- TEXT SECTION -
-*-*-

The rule of thumb to design a new device is:
- 1 analog electronic engineer
- 10 digital electronic engineers
- 100 software engineers

This.  Most hardware doesn't do much interesting with software -- not just firmware, but often drivers, application software, network software, database software, mobile software, the list goes on.  And the higher levels tend to be more complex even if it seems simpler due to higher level languages and library abstractions.  Application software simply has more ways to go wrong.  It interacts with more unpredictable things including the most unpredictable component: the user.  So it takes more development effort to get something reliable that actually does what the user wants.  A lot of that development is best done by someone who understands the hardware behind it all.

In fact, its not just hardware engineers.  Almost every technical job is going this way to some extent.  If you want to do X, you are going to need to tell a computer how to X.  If nobody has done exactly your X before, that is going to involve something similar to coding.

Best done by someone that understands the hardware. On the surface one can not disagree with this. However there are examples in real life where keeping software and hardware under different roofs had a positive effect. When Bill Gates started out with GW Basic there was a  decision to separate software from hardware. If the software said print "A" and the printer did not print "A" you phone IBM and complain to their hardware guys. The end result was it brought out excellence in both software and hardware. The hardware guys could not cheat by changing GW basic. They had to rewrite the BIAS on the mother board to make sure print "A" will print "A" period. This allowed software guys to do what they were supposed to do write code with confidence that it will be executed as written. This lead to top down software such as visual basic where dragging a browser icon over writes thousands of lines of code and 10s of thousands of lines of hex for a net browser. In this case separating hardware from software had a positive effect on both hardware and software development.

-*-*-

- SET OF TASKS -
1) List all the kinds of software, firmware and drivers included, named in the sentence that starts "Most hardware doesn't do much interesting with software" in the text on hardware and software development.
2) Using the text on hardware and software development, give short answers to these questions.
(a) How many digital electronic engineers does the rule of thumb for designing a new device call for?
(b) What is described as the most unpredictable component?
(c) What decision was made when Bill Gates started out with GW Basic?

- RAW DATA -
-*-*-

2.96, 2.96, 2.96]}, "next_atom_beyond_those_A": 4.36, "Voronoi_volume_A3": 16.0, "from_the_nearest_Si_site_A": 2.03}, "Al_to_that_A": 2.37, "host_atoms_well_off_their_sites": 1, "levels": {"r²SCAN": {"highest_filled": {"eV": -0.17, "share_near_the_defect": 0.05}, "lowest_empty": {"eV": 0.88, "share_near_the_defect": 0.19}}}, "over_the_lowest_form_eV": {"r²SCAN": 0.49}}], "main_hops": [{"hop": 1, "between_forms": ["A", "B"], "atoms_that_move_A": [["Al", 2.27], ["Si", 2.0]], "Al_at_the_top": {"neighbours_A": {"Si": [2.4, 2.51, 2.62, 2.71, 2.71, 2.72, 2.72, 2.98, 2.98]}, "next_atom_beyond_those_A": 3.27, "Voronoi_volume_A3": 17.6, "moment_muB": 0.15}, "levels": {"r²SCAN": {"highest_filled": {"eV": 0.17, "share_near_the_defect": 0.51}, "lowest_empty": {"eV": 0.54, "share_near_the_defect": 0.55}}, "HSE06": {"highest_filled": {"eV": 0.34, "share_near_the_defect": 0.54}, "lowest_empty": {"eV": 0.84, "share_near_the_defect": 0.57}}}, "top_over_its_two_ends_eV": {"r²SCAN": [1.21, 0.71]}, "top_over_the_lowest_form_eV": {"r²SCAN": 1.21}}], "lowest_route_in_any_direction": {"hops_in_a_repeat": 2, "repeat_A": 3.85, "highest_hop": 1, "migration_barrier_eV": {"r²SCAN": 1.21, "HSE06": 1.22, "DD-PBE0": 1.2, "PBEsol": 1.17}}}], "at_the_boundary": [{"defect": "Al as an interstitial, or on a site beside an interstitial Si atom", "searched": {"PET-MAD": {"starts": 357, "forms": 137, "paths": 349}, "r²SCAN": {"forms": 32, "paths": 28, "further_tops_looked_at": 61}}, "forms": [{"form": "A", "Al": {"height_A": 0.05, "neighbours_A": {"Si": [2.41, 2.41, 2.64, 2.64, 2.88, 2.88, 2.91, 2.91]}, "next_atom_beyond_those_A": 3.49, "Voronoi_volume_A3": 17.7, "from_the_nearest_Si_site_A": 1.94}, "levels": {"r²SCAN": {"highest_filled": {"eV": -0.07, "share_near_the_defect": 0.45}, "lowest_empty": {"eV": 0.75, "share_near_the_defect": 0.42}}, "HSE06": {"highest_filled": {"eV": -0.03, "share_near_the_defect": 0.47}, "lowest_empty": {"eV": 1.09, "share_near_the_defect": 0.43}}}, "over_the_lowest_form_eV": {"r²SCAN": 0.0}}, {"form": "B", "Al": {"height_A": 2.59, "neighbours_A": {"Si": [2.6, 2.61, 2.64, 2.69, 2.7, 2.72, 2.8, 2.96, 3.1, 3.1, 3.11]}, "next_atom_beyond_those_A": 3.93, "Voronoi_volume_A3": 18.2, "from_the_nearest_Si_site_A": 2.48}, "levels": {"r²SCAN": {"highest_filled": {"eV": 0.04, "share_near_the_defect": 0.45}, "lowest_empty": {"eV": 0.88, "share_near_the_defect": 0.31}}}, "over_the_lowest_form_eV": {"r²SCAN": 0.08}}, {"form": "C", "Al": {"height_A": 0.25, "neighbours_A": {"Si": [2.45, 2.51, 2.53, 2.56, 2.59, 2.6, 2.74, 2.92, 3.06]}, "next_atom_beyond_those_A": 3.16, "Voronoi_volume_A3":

-*-*-

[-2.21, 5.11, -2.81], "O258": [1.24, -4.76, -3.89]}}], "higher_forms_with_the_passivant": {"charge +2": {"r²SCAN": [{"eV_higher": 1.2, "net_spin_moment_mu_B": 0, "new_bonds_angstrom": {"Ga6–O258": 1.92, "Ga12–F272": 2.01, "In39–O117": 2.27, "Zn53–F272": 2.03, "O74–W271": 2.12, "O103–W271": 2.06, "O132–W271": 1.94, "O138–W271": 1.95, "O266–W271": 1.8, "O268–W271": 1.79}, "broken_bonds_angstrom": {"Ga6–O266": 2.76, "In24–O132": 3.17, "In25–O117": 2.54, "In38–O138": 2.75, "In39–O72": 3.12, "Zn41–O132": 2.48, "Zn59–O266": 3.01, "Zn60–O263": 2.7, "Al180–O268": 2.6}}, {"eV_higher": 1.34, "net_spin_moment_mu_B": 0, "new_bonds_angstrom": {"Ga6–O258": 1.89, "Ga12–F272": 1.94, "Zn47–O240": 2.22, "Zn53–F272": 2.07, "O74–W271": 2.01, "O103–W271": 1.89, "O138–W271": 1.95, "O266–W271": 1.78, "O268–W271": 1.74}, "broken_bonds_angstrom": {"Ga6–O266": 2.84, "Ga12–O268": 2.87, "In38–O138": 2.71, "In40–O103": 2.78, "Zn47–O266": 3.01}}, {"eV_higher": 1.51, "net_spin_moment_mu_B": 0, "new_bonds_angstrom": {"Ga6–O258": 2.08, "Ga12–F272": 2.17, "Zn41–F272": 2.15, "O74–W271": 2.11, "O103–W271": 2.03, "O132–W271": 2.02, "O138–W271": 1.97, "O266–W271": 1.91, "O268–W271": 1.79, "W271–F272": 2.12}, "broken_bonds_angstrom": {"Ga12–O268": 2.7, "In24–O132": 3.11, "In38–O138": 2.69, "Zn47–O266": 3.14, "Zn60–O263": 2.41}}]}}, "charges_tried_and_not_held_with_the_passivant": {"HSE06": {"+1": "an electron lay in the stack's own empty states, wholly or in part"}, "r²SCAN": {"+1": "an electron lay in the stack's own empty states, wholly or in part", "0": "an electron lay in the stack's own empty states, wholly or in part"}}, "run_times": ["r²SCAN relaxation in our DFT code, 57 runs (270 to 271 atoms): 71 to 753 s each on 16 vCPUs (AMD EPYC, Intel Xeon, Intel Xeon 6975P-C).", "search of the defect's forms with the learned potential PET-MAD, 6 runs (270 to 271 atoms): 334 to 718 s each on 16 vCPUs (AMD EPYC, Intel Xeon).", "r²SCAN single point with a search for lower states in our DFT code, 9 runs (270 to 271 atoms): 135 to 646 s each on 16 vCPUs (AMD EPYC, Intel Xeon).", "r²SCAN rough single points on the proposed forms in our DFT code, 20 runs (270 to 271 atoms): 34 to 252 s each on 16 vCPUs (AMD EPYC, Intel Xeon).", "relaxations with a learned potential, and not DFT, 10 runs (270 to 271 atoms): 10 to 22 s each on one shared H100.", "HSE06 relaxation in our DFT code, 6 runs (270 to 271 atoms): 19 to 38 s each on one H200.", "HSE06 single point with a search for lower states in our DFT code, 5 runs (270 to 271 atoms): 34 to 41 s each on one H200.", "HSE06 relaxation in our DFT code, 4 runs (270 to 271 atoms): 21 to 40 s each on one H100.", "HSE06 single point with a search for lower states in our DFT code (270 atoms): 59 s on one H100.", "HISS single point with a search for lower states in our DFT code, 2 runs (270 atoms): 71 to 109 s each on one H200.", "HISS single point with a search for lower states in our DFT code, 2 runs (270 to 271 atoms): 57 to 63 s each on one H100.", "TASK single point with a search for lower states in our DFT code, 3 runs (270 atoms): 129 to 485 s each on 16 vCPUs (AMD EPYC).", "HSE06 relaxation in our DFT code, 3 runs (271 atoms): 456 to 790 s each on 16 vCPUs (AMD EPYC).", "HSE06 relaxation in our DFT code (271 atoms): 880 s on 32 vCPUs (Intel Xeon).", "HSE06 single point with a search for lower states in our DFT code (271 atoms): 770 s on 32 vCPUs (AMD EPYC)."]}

-*-*-

- SOLUTIONS PER TASK -
1)
- firmware
- drivers
- application software
- network software
- database software
- mobile software

2)
(a) 10
(b) The user
(c) To separate software from hardware